Re: cabal, UHC, and different backends

Hi Atze, btw, I'm cc-ing the cabal-devel list since this is relevant for the Cabal specification, and other people may like to chime in on the issue. On Tue, 2010-10-19 at 10:13 +0200, Atze Dijkstra wrote:
On 18 Oct, 2010, at 23:38 , Duncan Coutts wrote:
So the approach I would like to take is to have a proper notion of "way". This term comes from GHC where profiling, normal, etc are all different "ways". NHC had several different profiling ways. I think the notion can be generalised and supported in Cabal. It should cover both things like the same backend but ABI-incompatible options (like profiling) and also entirely different backends. Cabal would want to track each package separately for each way. It would need to know which ways are compatible/incompatible so it knows if it can mix packages of different ways (backend obviously cannot, but some forms of profiling or parallel vectorisation are ABI compatible and are expected to be mixed).
So yes we have a notion of "the right thing to do" but there's no current code in Cabal for doing this. Simon has also recently been interested in the issue of tracking profiled libs separately from normal. So perhaps we can cooperate on a detailed design.
I intend to be at BelHac, we can then spend some time on it. However for kicking off immediately: - There are (at least) 2 dimensions in which a compiler must be able to vary: target + variation, so I guess that makes type Way = (Target,Variation). Possibly a third: Platform, when cross compilation would come into play (like jhc does).
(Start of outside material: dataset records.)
DFT results

Compound & Symmetry & Theory & Bulk modulus [GPa] & experiment \\
\hline
Pt$_{7}$Ga & Fm$\bar{3}$m & GFN1-xTB (tight binding) & 184 & - \\
Ti3VO8 & P-4m2 & PET-OMat-S (machine-learned potential) & 174 & - \\
Sn$_{2}$Ag & Fm$\bar{3}$m & MACE-MPA-0 (machine-learned potential) & 51 & - \\
SnVS$_{4}$ & P$\bar{3}$m1 & vdW-DF & 27 & - \\
GeHfO$_{4}$ & P2$_{1}$ & SevenNet-0 (machine-learned potential) & 101 & GeHfO4 (I41/a): bulk modulus 242 GPa (high-pressure angle-dispersive powder X-ray diffraction) \\
AlCu$_{2}$ScO$_{4}$ & P$\bar{3}$m1 & SevenNet-l3i5 (machine-learned potential) & 148 & - \\
In$_{2}$YN$_{3}$ & P$\bar{3}$m1 & PET-MAD-S 1.6 (machine-learned potential) & 167 & - \\
wurtzite BeSe & P6$_{3}$mc & PBE+D2 & 83 & BeSe (F-43m): bulk modulus 92.2 GPa \\
Pt2Pd2GeSi3 & Pm & PET-OMat-S (machine-learned potential) & 150 & - \\
CrNbC2 & P-6m2 & PET-OMat-S (machine-learned potential) & 288 & - \\
Ni$_{4}$PtFe$_{3}$ & P4/mmm & MACE-MPA-0 (machine-learned potential) & 202 & - \\
HfGe$_{5}$N$_{8}$ & R$\bar{3}$m & PET-OMat-S+D3(BJ) (machine-learned potential) & 206 & - \\
AlGaNP & Pmm2 & MACE-MPA-0 (machine-learned potential) & 101 & - \\
B$_{4}$N$_{3}$P & P$\bar{6}$m2 & PBE+D3(BJ) & 107 & - \\
Fe2Co7Mn & P3m1 & PET-OMat-S (machine-learned potential) & 79 & - \\
β-Li$_{3}$Sb & - & PBE & 33 & - \\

The way I'd like to handle this at the level of the Cabal spec (which is supposed to be mostly compiler-agnostic) is to say that the way field in the installed package info is just a string. This is the same as the new installedPackageID field which is also a string (and distinct from the source package id). This allows different compilers to encode different information. For example for hugs and nhc the installedPackageID is a string containing the name and source version, but for ghc it also contains an ABI hash. For the way, we can do something similar. UHC can encode its target, variation etc and other compilers can do different things. The main point is to distinguish different ways. Then interpreting which ways are compatible is compiler-dependent.
- UHC currently organises its internal directory structure like <pkg>/<compiler-variant>/<target>/<variation>, of which <compiler-variant> is UHC specific, but something like this is needed to distinguish. This is something we could standardize on, that is, cabal assumes a fixed way of mapping Way to FilePath.
Right, I suspect the standard layout will still be compiler-dependent but for several compilers it may include the way.
- An issue is whether a compiler knows of such a convention, or not? UHC currently knows for which target + variation it is compiling and adapts its location for generating package content. This could be factored out, or not. I am not sure what is best, although factoring out would make a compiler rely more on cabal, make compiler and cabal more intertwined. However, my guess is, that this part has the greatest impact on cabal.
Ideally, I would like the compilers to have no hard coded knowledge of the layout convention. Instead the compilers should just use the installed package info. This is what GHC does for example. In future I would like to modify the default layout that cabal-install uses for installed packages to use a Nix-style persistent package store. Also, distributions and other custom deployments typically want more control over the layout. Of course people doing this have to be aware of the constraints.
- As 1 end of this design space, when a compiler knows about these locations, changes to cabal can mostly be avoided. For UHC I ran cabal with a --uhc-option=-tjscript for specifying a different target, and all went well apart from the generation of a package descriptor file.
So, since the job of a package manager does involve knowing a fair bit about the layout and organisation of installed packages, I would like to see cabal know something about the "way", just so that it can allow multiple instances of the same package with different ways. The package registration info would also contain the way. In any case, cabal needs to know the way to work out which dependencies can correctly be combined together.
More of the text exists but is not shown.